Copy the records below exactly as they appear.

Segment Start: Data shown

Relaxed structures: VO2

One point defect at a time was put into VO2: V vacancy; O interstitial; H interstitial. The perfect cell has 24 atoms. Its lattice was held, and the atoms relaxed.

A neutral H interstitial in VO2 (P42/mnm), 24-atom cell, spin-polarized, relaxed in PBEsol (Quantum ESPRESSO):
25
Lattice="-3.7626 4.5384 2.5377 -3.7626 -4.5384 2.5377 3.136 -4.5384 4.6496" pbc="T T T"
O -0.345 -1.415 1.992
O -2.988 -1.025 2.102
O -3.016 3.508 2.098
O -1.777 -3.345 2.958
O -1.767 1.299 2.951
O -4.476 -3.651 3.106
O -4.449 0.869 3.072
V -0.266 -2.377 3.631
V -2.806 -0.008 3.652
V -2.994 -4.62 3.778
V -5.598 2.161 3.842
O -1.445 -5.569 4.428
O -1.438 -1.025 4.4
O -4.188 -1.253 4.584
H -4.711 -0.469 4.936
O -0.264 -3.311 5.3
O -2.926 -3.651 5.404
O -2.884 0.869 5.392
V 1.189 -2.371 5.883
V -1.403 -4.629 6.078
V -1.395 -0.091 6.091
V -4.005 -2.371 6.299
O -2.531 -5.933 6.841
O -2.525 -1.395 6.851
O -4.009 -3.311 7.864
Relaxed structures: NaCoOTe

Films of NaCoOTe with (11-20) faces were cut to different thicknesses. Each has the bulk's composition, and bare surfaces. Indices refer to the conventional cell of the ordered crystal (R3m). The in-plane lattice was held at the bulk's, and all atoms relaxed.

The (11-20) surface of NaCoOTe (R3m), 4.9 Å film, spin-polarized, relaxed in PBEsol (doubtful: the cells may differ in a second way, such as a distortion that only some of them made, so their differences needn't come from the stated change):
12
Lattice="7.0094 0.0063 0 -1.5305 5.4532 0 0 0 16.2717" pbc="T T F"
Na -0.164 1.894 5.669
Te 3.659 4.75 5.868
O 1.596 1.14 6.717
Co 3.201 0.27 6.961
Te 4.386 2.266 8.136
Co 1.869 2.369 8.136
O 1.294 4.206 8.136
Na -1.009 5.07 8.136
Co 3.201 0.27 9.311
O 1.596 1.14 9.554
Te 3.659 4.75 10.404
Na -0.164 1.894 10.603

The (11-20) surface of NaCoOTe (R3m), 6.5 Å film, spin-polarized, relaxed in PBEsol (doubtful: the cells may differ in a second way, such as a distortion that only some of them made, so their differences needn't come from the stated change):
16
Lattice="7.0094 0.0063 0 -1.5305 5.4532 0 0 0 17.9076" pbc="T T F"
Te 4.324 0.229 5.159
Na 1.988 2.659 5.661
O 1.383 0.958 7.103
Na 5.129 4.991 7.101
Co 1.315 5.382 7.187
Te 4.393 1.895 7.721
O 1.374 3.687 7.936
Co 2.011 2.036 8.463
Co 1.245 4.763 9.445
O 2.139 0.96 9.972
Te 3.628 4.622 10.187
Co 2.08 2.655 10.721
Na 5.894 2.264 10.806
O 0.618 3.685 10.804
Na 1.223 5.386 12.247
Te 3.559 2.955 12.749

The (11-20) surface of NaCoOTe (R3m), 9.8 Å film, spin-polarized, relaxed in PBEsol (doubtful: the cells may differ in a second way, such as a distortion that only some of them made, so their differences needn't come from the stated change):
24
Lattice="7.0094 0.0063 0 -1.5305 5.4532 0 0 0 21.1793" pbc="T T F"
Te 3.556 4.504 5.938
Na 0.836 3.032 6.217
Te 4.865 2.006 6.657
O 1.866 1.326 7.14
Co 3.28 0.173 7.383
Na -1.247 5.384 7.951
O 0.768 4.306 8.215
Co 2.312 1.919 8.787
Na -0.471 2.643 9.47
Te 3.413 3.931 9.791
Co 1.222 5.21 9.817
O 1.195 1.04 10.002
O 0.429 3.767 11.178
Te 4.178 1.204 11.389
Co 1.987 2.484 11.362
Na -1.236 5.37 11.71
Co 1.547 4.645 12.392
O 1.534 1.579 12.964
Na -0.482 2.657 13.228
Co 2.515 2.899 13.796
O 1.1 4.052 14.039
Te 4.1 4.733 14.522
Na 1.601 0.306 14.962
Te 4.321 1.777 15.242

Segment End: Data shown

__Answer__:
Relaxed structures: VO2

One point defect at a time was put into VO2: V vacancy; O interstitial; H interstitial. The perfect cell has 24 atoms. Its lattice was held, and the atoms relaxed.

A neutral H interstitial in VO2 (P42/mnm), 24-atom cell, spin-polarized, relaxed in PBEsol (Quantum ESPRESSO):
25
Lattice="-3.7626 4.5384 2.5377 -3.7626 -4.5384 2.5377 3.136 -4.5384 4.6496" pbc="T T T"
O -0.345 -1.415 1.992
O -2.988 -1.025 2.102
O -3.016 3.508 2.098
O -1.777 -3.345 2.958
O -1.767 1.299 2.951
O -4.476 -3.651 3.106
O -4.449 0.869 3.072
V -0.266 -2.377 3.631
V -2.806 -0.008 3.652
V -2.994 -4.62 3.778
V -5.598 2.161 3.842
O -1.445 -5.569 4.428
O -1.438 -1.025 4.4
O -4.188 -1.253 4.584
H -4.711 -0.469 4.936
O -0.264 -3.311 5.3
O -2.926 -3.651 5.404
O -2.884 0.869 5.392
V 1.189 -2.371 5.883
V -1.403 -4.629 6.078
V -1.395 -0.091 6.091
V -4.005 -2.371 6.299
O -2.531 -5.933 6.841
O -2.525 -1.395 6.851
O -4.009 -3.311 7.864
Relaxed structures: NaCoOTe

Films of NaCoOTe with (11-20) faces were cut to different thicknesses. Each has the bulk's composition, and bare surfaces. Indices refer to the conventional cell of the ordered crystal (R3m). The in-plane lattice was held at the bulk's, and all atoms relaxed.

The (11-20) surface of NaCoOTe (R3m), 4.9 Å film, spin-polarized, relaxed in PBEsol (doubtful: the cells may differ in a second way, such as a distortion that only some of them made, so their differences needn't come from the stated change):
12
Lattice="7.0094 0.0063 0 -1.5305 5.4532 0 0 0 16.2717" pbc="T T F"
Na -0.164 1.894 5.669
Te 3.659 4.75 5.868
O 1.596 1.14 6.717
Co 3.201 0.27 6.961
Te 4.386 2.266 8.136
Co 1.869 2.369 8.136
O 1.294 4.206 8.136
Na -1.009 5.07 8.136
Co 3.201 0.27 9.311
O 1.596 1.14 9.554
Te 3.659 4.75 10.404
Na -0.164 1.894 10.603

The (11-20) surface of NaCoOTe (R3m), 6.5 Å film, spin-polarized, relaxed in PBEsol (doubtful: the cells may differ in a second way, such as a distortion that only some of them made, so their differences needn't come from the stated change):
16
Lattice="7.0094 0.0063 0 -1.5305 5.4532 0 0 0 17.9076" pbc="T T F"
Te 4.324 0.229 5.159
Na 1.988 2.659 5.661
O 1.383 0.958 7.103
Na 5.129 4.991 7.101
Co 1.315 5.382 7.187
Te 4.393 1.895 7.721
O 1.374 3.687 7.936
Co 2.011 2.036 8.463
Co 1.245 4.763 9.445
O 2.139 0.96 9.972
Te 3.628 4.622 10.187
Co 2.08 2.655 10.721
Na 5.894 2.264 10.806
O 0.618 3.685 10.804
Na 1.223 5.386 12.247
Te 3.559 2.955 12.749

The (11-20) surface of NaCoOTe (R3m), 9.8 Å film, spin-polarized, relaxed in PBEsol (doubtful: the cells may differ in a second way, such as a distortion that only some of them made, so their differences needn't come from the stated change):
24
Lattice="7.0094 0.0063 0 -1.5305 5.4532 0 0 0 21.1793" pbc="T T F"
Te 3.556 4.504 5.938
Na 0.836 3.032 6.217
Te 4.865 2.006 6.657
O 1.866 1.326 7.14
Co 3.28 0.173 7.383
Na -1.247 5.384 7.951
O 0.768 4.306 8.215
Co 2.312 1.919 8.787
Na -0.471 2.643 9.47
Te 3.413 3.931 9.791
Co 1.222 5.21 9.817
O 1.195 1.04 10.002
O 0.429 3.767 11.178
Te 4.178 1.204 11.389
Co 1.987 2.484 11.362
Na -1.236 5.37 11.71
Co 1.547 4.645 12.392
O 1.534 1.579 12.964
Na -0.482 2.657 13.228
Co 2.515 2.899 13.796
O 1.1 4.052 14.039
Te 4.1 4.733 14.522
Na 1.601 0.306 14.962
Te 4.321 1.777 15.242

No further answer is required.